__WHAT THE TASK REQUIRES__
List every abbreviation that the abstract record on fuel control in EGR-diluted combustion gives in parentheses directly after its full form, and pair each with that full form.
── DOCUMENT SEGMENT
Next-Cycle Optimal Fuel Control for Cycle-to-Cycle Variability Reduction in EGR-Diluted Combustion
- Oak Ridge National Lab. (ORNL), Oak Ridge, TN (United States)
Dilute combustion using exhaust gas recirculation (EGR) is a cost-effective method for increasing engine efficiency. At high EGR levels, however, its efficiency benefits diminish as cycle-to-cycle variability (CCV) intensifies. Here, cycle-to-cycle fuel control was used to reduce CCV by injecting additional fuel in operating conditions with sporadic misfires and partial burns. An optimal control policy was proposed that utilizes 1) a physics-based model that tracks in-cylinder gas composition and 2) a one-step-ahead prediction of the combustion efficiency based on a kernel density estimator. The optimal solution, however, presents a tradeoff between the reduction in combustion CCV and the increase in fuel injection quantity required to stabilize the charge. Such a tradeoff can be adjusted by a single parameter embedded in the cost function. Simulation results indicated that combustion CCV can be reduced by as much as 65% by using at most 1% additional fuel. Although the control design presented here does not include fuel trim to maintain λ=1 for three-way catalyst compatibility, it is envisioned that this approach would be implemented alongside such an external controller, and the theoretical contribution presented here provides a first insight into the feasibility of CCV control using fuel injection.
- Research Organization:
- Oak Ridge National Lab. (ORNL), Oak Ridge, TN (United States)
- Sponsoring Organization:
- USDOE Office of Energy Efficiency and Renewable Energy (EERE)
────
── SUPPLIED INFORMATION
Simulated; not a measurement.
{"formula": "La3Mo4O16F", "space_group": "P-1", "property": "point defect", "of": {"defect": "Zr on La's site", "site": ["La", "2i", 0.2162, 0.7206, 0.3774]}, "method": {"name": "HSE06 supercell at one k-point, with the atoms held where r²SCAN left them after a search in PBEsol, and corrected for its size", "program": "VASP 6.6.1, with our DFT code for the band gap and the permittivities, and pydefect 0.10.1 for the correction"}, "notes": ["Where Zr has a partly filled d or f shell, its levels are less sure, since its structures and spins come from semilocal functionals, and a hybrid too can misplace such a shell.", "Only the nearest neighbours are listed, so longer bonds may be left out.", "In such a compound of Mo, HSE06's gap may be too wide as well as too narrow, and the levels' depths err with it.", "The remaining notes are on the crystal's structure and ground state.", "In a wide-gap oxide of Ti, V, Nb, Ta, Mo or W, the gap in r²SCAN is typically 0 to 15% below the measured edge of absorption, by our tests."], "values": {"host_band_gap_eV": 5.09, "stable_charges": [1, 0], "further_charges_may_be_stable": true, "transition_levels": [{"charges": "+1/0", "above_valence_band_eV": 4.32, "below_conduction_band_eV": 0.77}]}, "structure": {"cell": {"a": 7.255, "b": 7.461, "c": 14.74, "alpha": 102.36, "beta": 101.33, "gamma": 100.24}, "sites": [["La", "2i", 0.1085, 0.1643, 0.2389], ["La", "2i", 0.2162, 0.7206, 0.3774], ["La", "2i", 0.2797, 0.6555, 0.1052], ["Mo", "2i", 0.1603, 0.4255, 0.8309], ["Mo", "2i", 0.2286, 0.2598, 0.4883], ["Mo", "2i", 0.3089, 0.0918, 0.015], ["Mo", "2i", 0.4003, 0.9246, 0.6715], ["O", "2i", 0.0291, 0.7859, 0.2139], ["O", "2i", 0.0697, 0.2275, 0.5616], ["O", "2i", 0.0915, 0.5448, 0.9321], ["O", "2i", 0.1249, 0.543, 0.7412], ["O", "2i", 0.1429, 0.9613, 0.9081], ["O", "2i", 0.164, 0.4168, 0.4186], ["O", "2i", 0.191, 0.9176, 0.7151], ["O", "2i", 0.2086, 0.0572, 0.3921], ["O", "2i", 0.24, 0.3051, 0.0436], ["O", "2i", 0.2631, 0.9957, 0.1141], ["O", "2i", 0.3346, 0.8928, 0.5466], ["O", "2i", 0.3951, 0.388, 0.8611], ["O", "2i", 0.4349, 0.8498, 0.2765], ["O", "2i", 0.4505, 0.8272, 0.0001], ["O", "2i", 0.4635, 0.3375, 0.5595], ["O", "2i", 0.4752, 0.2444, 0.3], ["F", "2i", 0.2317, 0.4854, 0.2309]], "relaxed_in": "r²SCAN", "starting_structure": "a calculated one from the Materials Project"}, "ground_state": {"method": "r²SCAN", "program": "our DFT code", "energy_above_hull_meV_per_atom": 8, "magnetic_order": "none"}, "notes_on_the_results": {"notes": ["Charges from +1 to −1 were calculated, in a supercell of 96 atoms whose images lie 9.4 Å apart. There, at one mean-value k-point, away from Γ, VASP relaxed 13 defect structures with PBEsol, and then, with r²SCAN, the best at each charge that the defect held. A relaxation stops, often at its first step in the second functional, once it is predicted to gain under 4 meV more in the first or 8 meV in the second, and that gain is counted. One that runs out of steps may have up to 50 meV left. The size correction (after Kumagai and Oba) uses a static permittivity of 11.8 to 14.1 by axis. Of three sites it is on the one that is lowest at a charge of +1, by 0.23 and 0.35 eV in PBEsol. Its other charges were started only there, and on another site its levels may differ.", "VASP then ran HSE06 on two of the defect's structures and on the perfect cell, with the atoms held. Those are the states that were stable in r²SCAN or might become so, with any other spin that lay lowest in PBEsol but that neither of the two could hold, and the hybrid hasn't tested any other charge. The valence-band top is the perfect cell's highest level, moved by r²SCAN's step from its k-point to the true top, and the gap of 5.1 eV is HSE06's by our DFT code.", "As the Fermi level rises through the gap, the defect's charge goes from +1 to 0. (+1/0) lies 4.32 eV above the valence-band top and 0.77 eV below the conduction-band bottom. No negative state was found to be stable in the gap (but no starting structure put a second electron into the first one's distortion).", "Counting from the valence-band top, the study from r²SCAN's energies, in the same gap, has (+1/0) at 3.79 eV. That study's energy at a charge of 0 isn't plain r²SCAN's, whose self-interaction tends to spread a carrier. The trapped electron's energy is taken from its orbital, as calculated in the same structure without that carrier.", "At a charge of +1, it has 7 O at 2.16 to 2.31 Å and 1 F at 2.23 Å, where La had 8 O at 2.45 to 2.85 Å and 1 F at 2.51 Å (of which 1 O is now 3.55 Å away). At a charge of 0, with one unpaired electron and 84% of the atoms' spin on one Mo, it has 7 O at 2.06 to 2.38 Å and 1 F at 2.25 Å, where La had 8 O at 2.45 to 2.85 Å and 1 F at 2.51 Å (of which 1 O is now 3.50 Å away).", "With self-interaction taken out, the study in r²SCAN traps an electron 1.30 eV from the conduction-band bottom, at a charge of 0. Methods can differ by half an eV or more on such a carrier, even on one structure."], "on_the_method": {"known_error": "Twenty donors' levels were 0.13 eV from measured ones on average, but the eight deeper than 0.1 eV were 0.3 off and the worst 1.2."}}, "run_times": {"this_property": ["Our DFT code, r²SCAN single point (48 atoms, 18 k-points): 17 s on 16 vCPUs (AMD EPYC).", "Our DFT code, HSE06 single point with band energies (48 atoms, 8 k-points, bands at 5 k-points): 8.1 min on 32 vCPUs (AMD EPYC).", "Our DFT code, r²SCAN single point with band energies (48 atoms, 32 k-points, bands at 4 k-points): 11 s on 16 vCPUs (AMD EPYC).", "Our DFT code, r²SCAN DFPT Γ-point phonons, permittivity and Born charges with their ground state (48 atoms, 18 k-points, further k-points of its own for the field's response): 5.0 min on 16 vCPUs (AMD EPYC).", "pydefect, finite-size charge corrections, 21 runs: 2 to 6 s each on 4 vCPUs, summing to 63 s.", "Its runs, timed or not, include those on the perfect crystal, and the semilocal search for the defect's structures."]}}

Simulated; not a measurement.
{"formula": "SnMo(PO4)2", "space_group": "C2/m", "property": "electric field gradients and quadrupole couplings", "method": {"name": "r²SCAN+U (U = 2.7 eV on Mo)", "program": "dft", "known_error": "In our tests on 74 crystals, none a known magnet or with a U, 83 quadrupole couplings lay typically 10% from the measured ones, but small ones can be far off, and in four salts with nearly degenerate d orbitals Fe's Mössbauer splittings were mostly 1.6 to 3 times too large."}, "notes": ["The gradients are for atoms at rest. Vzz is the tensor's principal value of largest size. A coupling is the size of eQVzz/h, for the isotope's tabulated quadrupole moment Q (Stone, IAEA, INDC(NDS)-0833, 2021). A site's number counts its element's sites in the structure's order.", "Spin–orbit coupling is left out, which can move the gradients at and beside Sn. In our tests it moved some heavy elements' by next to nothing, and Bi's in Bi₂Se₃ by over half.", "The gradients are those of the magnetic state, whose order, uneven filling of the orbitals or slight distortion can give a site a gradient or an asymmetry that the structure's symmetry forbids. Where it makes a site's atoms differ, the largest is given. An NQR line leaves out the hyperfine field of that order, which would split it.", "The remaining notes are on the crystal's structure and ground state.", "The gap in r²SCAN+U may be too narrow, but a U on Mo or W can also open a gap in a crystal that is really a metal.", "r²SCAN+U can choose the wrong magnetic order, or give one to a crystal that really has none."], "caution": "The crystal's structure or ground state is in some doubt; see the notes after the results.", "values": {"sites": {"Sn": {"Vzz_1e21_V_per_m2": -8.49, "asymmetry": 0.63}, "Mo": {"Vzz_1e21_V_per_m2": 14.8, "asymmetry": 0.69, "isotope": "95Mo", "quadrupole_coupling_size_MHz": 7.87, "highest_NQR_line_MHz": 2.19}, "P": {"Vzz_1e21_V_per_m2": -3.02, "asymmetry": 0.32}, "O1": {"Vzz_1e21_V_per_m2": 9.27, "asymmetry": 0.18, "Vzz_axis": "towards a neighbouring P", "isotope": "17O", "quadrupole_coupling_size_MHz": 5.74, "highest_NQR_line_MHz": 1.71}, "O2": {"Vzz_1e21_V_per_m2": 8.06, "asymmetry": 0.34, "Vzz_axis": "towards a neighbouring P", "isotope": "17O", "quadrupole_coupling_size_MHz": 4.99, "highest_NQR_line_MHz": 1.46}, "O3": {"Vzz_1e21_V_per_m2": 9.37, "asymmetry": 0.46, "Vzz_axis": "towards a neighbouring P", "isotope": "17O", "quadrupole_coupling_size_MHz": 5.8, "highest_NQR_line_MHz": 1.68}}}, "structure": {"cell": {"a": 8.051, "b": 5.332, "c": 7.435, "beta": 92.46}, "sites": [["Sn", "2a", 0, 0, 0], ["Mo", "2c", 0, 0, 0.5], ["P", "4i", 0.3646, 0, 0.7215], ["O", "4i", 0.2396, 0, 0.5574], ["O", "4i", 0.2905, 0, 0.9039], ["O", "8j", 0.0264, 0.2616, 0.2984]], "relaxed_in": "r²SCAN+U (U = 2.7 eV on Mo)", "starting_structure": "a calculated one from the Alexandria database"}, "ground_state": {"method": "r²SCAN+U", "program": "dft", "energy_above_hull_meV_per_atom": 92, "magnetic_order": "antiferromagnetic"}, "notes_on_the_results": {"notes": ["By Löwdin's projections, O1's p orbital along the axis of Vzz holds 1.54 electrons, and the two across it 1.76 each on average; O2's p orbital along the axis of Vzz holds 1.55 electrons, and the two across it 1.76 each on average; O3's p orbital along the axis of Vzz holds 1.54 electrons, and the two across it 1.77 each on average. These counts move charge from anions to cations, so they compare only between sites with like neighbours, and to about 0.03 electron. In our tests such counts followed large changes of a gradient, but not always those of about 10%.", "The remaining notes are on the crystal's structure and ground state.", "The electrons with a U may settle in several states, and this is the lowest that a search found in this cell."]}, "run_times": {"this_property": ["r²SCAN+U single point with electric field gradients (24 atoms, 128 k-points, spin-polarised): 29 s on 16 vCPUs (AMD EPYC).", "r²SCAN+U single point (24 atoms, 128 k-points, spin-polarised): 42 s on 16 vCPUs (AMD EPYC).", "Together these used 19 vCPU-minutes."]}}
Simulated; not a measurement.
{"formula": "NaFePO4", "space_group": "Pnma", "property": "effective masses", "method": {"name": "r²SCAN+U without spin–orbit coupling or phonons, as the bare bands' conductivity masses, averaged over each edge's carriers at 300 K", "program": "The DFT code and BoltzTraP2 26.3.1"}, "notes": ["A carrier's mass is the harmonic mean over directions.", "The distance to the next band is the least at one k-point, among the states within 0.1 eV of the edge.", "The moments are held in their order, which a real crystal may have lost at 300 K. Another order, even of nearly the same energy, can halve or double a heavy mass.", "Values are capped at 50 mₑ. A heavier mass is only rough, and the interpolation's noise can make it far too light.", "These masses can depend strongly on the U, and with the same U two codes differed by a quarter in one of our tests. Real carriers in such a crystal may hop as small polarons, which are left out.", "Coordinates of k are in the reciprocal axes of the conventional cell.", "The remaining notes are on the crystal's structure and ground state.", "In our tests on oxides, the gap in r²SCAN with a U missed measured ones by 0.5 eV on average, and was about as often too wide as too narrow.", "r²SCAN+U can choose the wrong magnetic order, or give one to a crystal that really has none."], "caution": "Some of these results are doubtful; see the notes after them.", "values": {"electron_mass_mₑ": 11, "electron_masses_by_direction_mₑ": {"along b": 4.9, "along c": 25, "along a": 28}, "electron_density_of_states_mass_mₑ": 9.5, "effective_density_of_conduction_states_at_300_K_per_cm3": 7.3e+20, "conduction_bottom_at": "Γ", "distance_to_the_next_conduction_band_of_its_spin_eV": 0.13, "hole_mass_mₑ": 29, "hole_masses_by_direction_mₑ": {"along b": 9.8, "along c": "over 50", "along a": "over 50"}, "hole_density_of_states_mass_mₑ": 23, "effective_density_of_valence_states_at_300_K_per_cm3": 2.8e+21, "valence_top_at": "zone-boundary point k = (0.5, 0, 0.5)", "distance_to_the_next_valence_band_of_its_spin_eV": 0.0}, "structure": {"cell": {"a": 9.005, "b": 6.854, "c": 5.034}, "sites": [["Na", "4c", 0.1499, 0.25, 0.4707], ["Fe", "4a", 0, 0, 0], ["P", "4c", 0.3245, 0.25, 0.9664], ["O", "4c", 0.1519, 0.25, 0.9557], ["O", "4c", 0.3838, 0.25, 0.2543], ["O", "8d", 0.1204, 0.5673, 0.3203]], "relaxed_in": "r²SCAN+U (U = 2.5 eV on Fe)", "starting_structure": "a measured one from the Crystallography Open Database"}, "ground_state": {"method": "r²SCAN+U", "program": "dft", "energy_above_hull_meV_per_atom": 0, "magnetic_order": "antiferromagnetic"}, "notes_on_the_results": {"notes": ["The conduction band comes within 0.02 eV of its bottom at the zone-boundary point k = (0, 0, 0.5) too.", "The valence band comes within 0.02 eV of its top at the zone-boundary point k = (0, 0, 0.5) too.", "Holes, whose edge lies at the zone-boundary point k = (0.5, 0, 0.5): 9.77 mₑ along b, 810 along c and over 3100 along a, with a harmonic mean of 28.9. Their band comes within 0.02 eV of that edge at the zone-boundary point k = (0, 0, 0.5), where the gap counts as direct. Their density-of-states mass, with all bands and valleys, is 22.9 mₑ. At the edge's own wavevector, the next band of its spin lies 0.23 eV lower. Among the states within 0.1 eV of the edge, that vertical distance falls to zero.", "HSE06 puts the valence top at Γ, so the holes' masses may differ from these.", "A check of the slopes at some points suggests that the interpolation makes the holes about 9% too light.", "The remaining notes are on the crystal's structure and ground state.", "The lowest calculated mixture of competing phases rests on the fitted energy of Fe, with which that metal's compounds are usually off by 0.1 eV for each of its atoms, and seldom by over 0.3. Alloys and other metal-rich compounds of Fe are left out in r²SCAN+U, and one of them might lower the mixture."], "on_the_method": {"known_error": "We have no test on magnets or on bands as narrow as its electrons' and holes', whose masses depend strongly on the functional and the U, and whose real carriers often hop as small polarons."}}, "run_times": {"this_property": ["r²SCAN+U single point with band energies, 5 runs (28 atoms, 144 k-points, spin-polarised): from 36 s (bands at 58 k-points) to 82 s (bands at 320 k-points) on 16 vCPUs (AMD EPYC), summing to 4.8 min.", "BoltzTraP2, band interpolation and Boltzmann transport (28 atoms, 14 bands, 314 irreducible k-points): 11 s on 4 vCPUs (AMD EPYC).", "Together these used 78 vCPU-minutes."]}}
────
__ANSWER SECTION__
- ORNL: Oak Ridge National Lab.
- EGR: exhaust gas recirculation
- CCV: cycle-to-cycle variability
- EERE: Office of Energy Efficiency and Renewable Energy